Repository files navigation

Overview

Welcome to my analysis of the data job market, focusing on data scientist roles. This project was created out of a desire to navigate and understand the job market more effectively. It delves into the top-paying and in-demand skills to help find optimal job opportunities for data scientists.

The Questions

Below are the questions I want to answer in my project:

  1. What are the skills most in demand for the top 3 most popular data roles?
  2. How are in-demand skills trending for Data Scientist?
  3. How well do jobs and skills pay for Data Scientist?
  4. What are the optimal skills for data scientists to learn? (High Demand AND High Paying)

Tools I Used

For my deep dive into the data scientist job market, I harnessed the power of several key tools:

  • Python: The backbone of my analysis, allowing me to analyze the data and find critical insights.I also used the following Python libraries:
    • Pandas Library: This was used to analyze the data.
    • Matplotlib Library: I visualized the data.
    • Seaborn Library: Helped me create more advanced visuals.
  • Jupyter Notebooks: The tool I used to run my Python scripts which let me easily include my notes and analysis.
  • Visual Studio Code: My go-to for executing my Python scripts.
  • Git & GitHub: Essential for version control and sharing my Python code and analysis, ensuring collaboration and project tracking.

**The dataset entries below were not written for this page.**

First-principles data

We ran r2SCAN+rVV10 on AlEt2Cl adsorbed on hydroxylated α-Al2O3(0001), with 15.3 bridging OH per nm² (coverage 0.73 per nm², intact) and found that its E$_{def}$(surface) is 0.60 eV, its adsorbate strain energy (distortion/interaction analysis) is 0.80 eV, its interaction energy between the distorted adsorbate and distorted surface is -3.45 eV and its non-local dispersion part of the adsorption energy is -0.50 eV.
We ran r2SCAN on interstitial oxygen in amorphous indium zinc oxide (In:Zn = 1:1) (at a site where it rests at charge 0 as a peroxide ion, with O bonded to Zn at 2.16 Å, In at 2.18 Å, In at 2.30 Å, and O bonded to Zn at 2.16 Å, In at 2.16 Å, In at 2.39 Å, Fermi level at the conduction band minimum, against ½O2) (remark: a learned potential made the glass; not checked against measurements, and a related check on crystals missed; one site in one model) and found that its energy required to form the defect in charge state 0 is 0.75 eV and its energy required to form the defect in charge state -2 is -0.41 eV.
When an O atom (bonded to 2 Ga and 1 Zn; 3.49 Å from the defect) at an O vacancy (charge +2; the missing O was bonded to 1 In, 1 Ga and 1 Zn; nearest metals In at 2.6 Å, Zn at 2.9 Å and Zn at 3.4 Å) in low-density a-InGaZnO$_4$ model with ρ = 5.24 g·cm⁻³ is calculated with r2SCAN (remark: not checked against measurements; a learned potential made the glass; includes a lasting rearrangement of the glass; without the cell's charged background, about 0.2 eV higher per unit of positive charge; with the core hole its sign may differ), the initial-state contribution to the O 1s binding energy shift from the average over O atoms in the defect-free film is 0.37 eV and the initial-state O 1s core-level shift (CLS) from the same atom's binding energy in the pristine structure is 0.37 eV.
When a Zn atom (bonded to 5 O; 2.94 Å from the defect) at interstitial H (charge -1; as H on metal; nearest metals Ga at 1.8 Å, In at 1.8 Å, Zn at 2.9 Å, In at 3.0 Å and In at 3.3 Å) in a-In–Ga–Zn–O with cation ratio In:Ga:Zn = 3:1:2 is calculated with HSE06 on r2SCAN geometries (remark: such values missed their lab check; a learned potential made the glass; usually not the lowest form at this charge; the sign means little, as η is near 1), the ⁶⁷Zn C_Q is 19.5 MHz.
We ran CCSD(T)//ωB97X-D3(BJ) on the gas-phase dissociative ionization e⁻ + SiCl2(NHMe2) → SiCl(NHMe2)⁺ + Cl + 2 e⁻ (remark: not checked against measurements) and found that its minimum energy thermochemically required for the reaction at 0 K is 10.33 eV.
We ran ωB97M(2)//PBE0-D3(BJ) on the gas-phase reaction Ta(CH2SiMe3)Cl4 → TaCl4 + CH2SiMe3 and found that its bond dissociation enthalpy, ΔH_298 is 257.3 kJ mol⁻¹.
When WOCl$_4$ + HI → WOCl$_3$I + HCl (gas-phase protonolysis) is calculated with ωB97M-V//ωB97X-D3(BJ) (remark: this method missed its lab check on transition metals' reaction enthalpies), the molar reaction enthalpy Δ$_r$H at T = 298 K is 12.1 kJ mol⁻¹, the Gibbs free energy of reaction at 100 °C and 1 bar is 8.3 kJ mol⁻¹, the Gibbs free energy of reaction at 200 °C and 1 bar is 7.5 kJ mol⁻¹, the Gibbs free energy of reaction at 300 °C and 1 bar is 6.6 kJ mol⁻¹ and the Gibbs free energy of reaction at 400 °C and 1 bar is 5.8 kJ mol⁻¹.
We ran RPBE-D3//r2SCAN+rVV10 on atomic N adsorbed on α-cristobalite SiO2(101) with 4.9 Si-CH3 per nm² (coverage 0.61 per nm², reacted: CH3N (with CH3 from the surface, on Si)) (remark: not checked against measurements; other products may be lower) and found that its adsorption energy with surface reaction, referenced to the gas-phase molecule (exothermic negative) is -3.71 eV.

Computed values

## Hf3Sn in Pm-3n
rev-vdW-DF2 results
min. optical phonon freq. at Γ (imag. as negative): 68.52 cm-1

## LaAgO in P4/nmm
LDA results
min. optical phonon freq. at Γ (imag. as negative): 44.38 cm-1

HSE06 run on TaV2Mn3(1 0 1) (P4/mmm), 8.3 Å slab finished: work function = 4.04 eV
SevenNet-0 (machine-learned potential) run on Sc4TiAl3 (P4/mmm), Hf_Sc center, site fraction 1/16 (remark: doubtful: it relaxed to a cell whose proportions differ from the given one's by over 8%) finished: substitution energy = -0.16 eV
PBEsol run on Pb4Ti2ZrSnO12 (Fmm2) (remark: doubtful: two programs disagree under PBEsol) finished: electron effective mass = 0.32 m_e
mBEEF run on Hf2NiSi2 (P4/mbm) (remark: doubtful: it includes the strain energy of another functional's geometry) finished: formation energy = -0.73 eV/atom
PBEsol+U run on Ba2ScAgO4 (P4/mmm), Cd substituting for Sc, 1 in 4 finished: calculated widest gap near the Fermi level = 1.788 eV, calculated gap between filled and empty levels = 0.000 eV
r²SCAN run on CaCuAl (I4/mmm), neutral Cu interstitial, 30-atom cell, from the pure elements finished: formation energy = 0.75 eV
r2SCAN+SOC run on MgYCu4 (F-43m) finished: density of states within about 0.4 eV of the Fermi level = 0.429 states/eV per atom
r²SCAN run on La3Au2Ag3(10-10) (P-62m), 12.9 Å slab finished: mean distance to the nearest neighbour = 2.928 Å, distance between the film's outermost nuclei = 11.39 Å, shortest distance between two atoms = 2.762 Å
PBEsol run on double perovskite La2CoPtO6(0 1 0), 5.8 Å slab finished: mean distance to the nearest neighbour = 1.988 Å, distance between the film's outermost nuclei = 4.836 Å, shortest distance between two atoms = 1.752 Å
GFN1-xTB (tight binding) run on Ga3Al2P2As3 (C2) finished: shear modulus (Hill average) = 32.45 GPa, Young's modulus (Hill average) = 83.24 GPa, Poisson's ratio (Hill average) = 0.282, Vickers hardness (empirical estimate) = 4.900 GPa
HISS run on ScCu6O8 (Fm-3m), neutral O vacancy, 30-atom cell finished: density of states within about 0.4 eV of the Fermi level = 0.296 states/eV per atom
PBEsol run on MoGaO4 (I41md), neutral Ga_Mo center, relative to the pure elements, supercell of 36 atoms (remark: doubtful) finished: formation energy = 0.33 eV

Simulation summary

## w-AlN, germanium substitutional on aluminum complexed with hydrogen at an interstitial site, in the q = 0 charge state
r2SCAN results
remark: such values missed their lab check, which had only other elements
Al 2p initial-state CLS (binding-energy scale, perfect-crystal reference) of one atom at a distance of 4.6 Å from the defect centre: -0.14 eV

Computed values

transition-state theory on rev-vdW-DF2//r2SCAN+rVV10 (no better than guessing on published processes) run on bare Cu(111) versus methylated amorphous SiO2 (a model of SiOCH), with 2.8 Si-CH3 and 1.4 OH per nm², initial uptake of RuO4 after the inhibitor pyrrole (100 Pa; a full layer wherever it stays), P_prec = 10 Pa (remark: this method missed its lab check on sticking probabilities; first steps on ideal surfaces, not a film's selectivity; one patch of a glass that a learned potential made; the slab may have a lower form; this approach missed its lab check on selectivity; uptake on Cu(111) is rough; uptake on SiOCH may be too low) finished: log10 of the uptake rate on Cu(111) over that on SiOCH (150 °C) = 13.8, log10 of the uptake rate on Cu(111) over that on SiOCH (250 °C) = 11.9, log10 of the uptake rate on Cu(111) over that on SiOCH (350 °C) = 10.6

Calculated properties

Within r2SCAN+rVV10, a surface Si atom (bonded to 4 O, and to F of the adsorbate; 1.5 Å below the adsorbate-free surface's top heavy atom) beside intact adsorbed XeF2 on dried a-SiO₂ slab with a free OH coverage of 1.4 nm⁻² and strained Si exposed at the surface (coverage = 0.69/nm2) (remark: one small patch, and a learned potential made the glass; the surface is metastable, as it has a lower form; at best metastable, as a reacted form is lower) is found to have a smallest bonded Si–O distance of 1.71 angstrom, a maximum bond distance r_max(Si–O) of 1.73 angstrom and a Si–F(ads) bond length of 1.78 angstrom.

Data Preparation and Cleanup

This section outlines the steps taken to prepare the data for analysis, ensuring accuracy and usability.

Import & Clean Up Data

I start by importing necessary libraries and loading the dataset, followed by initial data cleaning tasks to ensure data quality.

# Importing Libraries
import ast
import pandas as pd
import seaborn as sns
from datasets import load_dataset
import matplotlib.pyplot as plt  

# Loading Data
dataset = load_dataset('lukebarousse/data_jobs')
df = dataset['train'].to_pandas()

# Data Cleanup
df['job_posted_date'] = pd.to_datetime(df['job_posted_date'])
df['job_skills'] = df['job_skills'].apply(lambda x: ast.literal_eval(x) if pd.notna(x) else x)

Filter Germany Jobs

To focus my analysis on the Germany job market, I apply filters to the dataset, narrowing down to roles based in the Germany.

df_DE = df[df['job_country'] == 'Germany']

The Analysis

Each Jupyter notebook for this project aimed at investigating specific aspects of the data job market. Here’s how I approached each question:

1. What are the most demanded skills for the top 3 most popular data roles?

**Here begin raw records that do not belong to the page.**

lithium chloride (F4̄3m)
functional: PBE
E_f: -1.9 eV per atom
observed: LiCl (cubic, Fm-3m): formation enthalpy -408 kJ/mol

Zr₉O (P1̄)
functional: r2SCAN
E_f: -0.6 eV per atom

LiCrTcO₄ (Cmc2₁)
functional: r²SCAN+U
E_f: -2.1 eV per atom

Mg₂TaN₃ (C2/c)
functional: HSE06
E_f: -1.2 eV per atom

YCuMgSe₂S (Cmcm)
functional: HSE06
E_f: -1.4 eV per atom

UTi₂ (R3m)
functional: r²SCAN+D4
E_f: 0.1 eV per atom

LiMn₂ScSe₄ (P2₁/c)
functional: r²SCAN+rVV10
E_f: -1.3 eV per atom

V₂ReRh₉ (R3m)
functional: r2SCAN
E_f: -0.3 eV per atom

Y₂Fe₂Co₉Ni₆ (R3̄m)
functional: r2SCAN
E_f: -0.2 eV per atom

Li₂Pd₅F₁₂ (R3̄)
functional: r2SCAN
E_f: -1.7 eV per atom

MgNiBi (Pnma)
functional: r2SCAN
E_f: -0.1 eV per atom

MgIn (R3̄m)
functional: r2SCAN
E_f: -0.1 eV per atom

NaCrTe3 (Cmcm)
functional: PBE
E_f: -0.3 eV per atom

MgNi2Si2 (I4/mmm)
functional: r2SCAN
E_f: -0.4 eV per atom

KAgCdS₂ (Cmme)
functional: HSEsol
E_f: -0.7 eV per atom

RbRuO3 (Pm-3m)
functional: r²SCAN+rVV10
E_f: -1.3 eV per atom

First-principles data

[r2SCAN] In3GaAl2As6 (Pm): m_e* = 0.06 m₀
[PBEsol] ordered Cd0.5Zn0.5Se0.75S0.25 (Fmm2): m_e* = 0.08 m₀
[r2SCAN] ordered In0.8Al0.2P0.8As0.2 (Cm): m_e* = 0.09 m₀
[PBE] orthorhombic GeS (Pnma) (remark: doubtful): m_e* = 0.31 m₀
[rev-vdW-DF2] MgPbO2 (P4mm), free-standing 2D crystal, layer count 1: m_e* = 0.46 m₀
[PBE] CdGeBr4Cl2, free-standing 2D crystal: m_e* = 1.88 m₀
[PBE+D3(BJ)] BiAsSe2Te (R3m), free-standing 2D crystal, layer count 1: m_e* = 0.10 m₀
[r2SCAN] Ba3SrTaNbO9 (P3m1): m_e* = 0.94 m₀
[PBE] MgCdHgZnTe4 (C2): m_e* = 0.07 m₀
[r²SCAN+rVV10] SnGe2SSe2 (P3m1) (remark: doubtful: the gap is so narrow that the bands may be inverted): m_e* = 0.10 m₀
[LDA] tetragonal SrTiO3 (I4/mcm): m_e* = 0.58 m₀ [experiment: electron mass 1.5 m_e (single crystal, quantum oscillations)]
[r²SCAN+D3(BJ)] gamma-GaSe (R3m), free-standing 2D crystal, thickness of 3 layers: m_e* = 0.15 m₀
[r²SCAN+rVV10] ordered W0.5Mo0.5O3 (Pmn21), free-standing 2D crystal, thickness of 2 layers: m_e* = 0.52 m₀
[PBE+D3(BJ)] ordered InSe0.5S0.5 (P-3m1): m_e* = 0.10 m₀
[optB88-vdW] ordered SnS1.4Se0.6 (Cm), free-standing 2D crystal, layer count 1 (remark: doubtful): m_e* = 0.35 m₀
[PBEsol+D3(BJ)] In2TeSe (R3m), sheet, 1 layer: m_e* = 0.17 m₀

To find the most demanded skills for the top 3 most popular data roles. I filtered out those positions by which ones were the most popular, and got the top 5 skills for these top 3 roles. This query highlights the most popular job titles and their top skills, showing which skills I should pay attention to depending on the role I'm targeting.

View my notebook with detailed steps here: 2_Skill_Demand.

Visualize Data

fig, ax = plt.subplots(len(job_titles), 1)


for i, job_title in enumerate(job_titles):
    df_plot = df_skills_perc[df_skills_perc['job_title_short'] == job_title].head(5)[::-1]
    sns.barplot(data=df_plot, x='skill_percent', y='job_skills', ax=ax[i], hue='skill_count', palette='dark:b_r')

plt.show()

Results

Likelihood of Skills Requested in the Germany Job Postings

*Bar graph visualizing the salary for the top 3 data roles and their top 5 skills associated with each

Insights:

  • SQL is the most requested skill for Data Analysts and Data Scientists, with it in over half the job postings for both roles. For Data Engineers, Python is the most sought-after skill, appearing in 53% of job postings.
  • Data Engineers require more specialized technical skills (AWS, Azure, Spark) compared to Data Analysts and Data Scientists who are expected to be proficient in more general data management and analysis tools (Excel, Tableau).
  • Python is a versatile skill, highly demanded across all three roles, but most prominently for Data Scientists (62%) and Data Engineers (53%).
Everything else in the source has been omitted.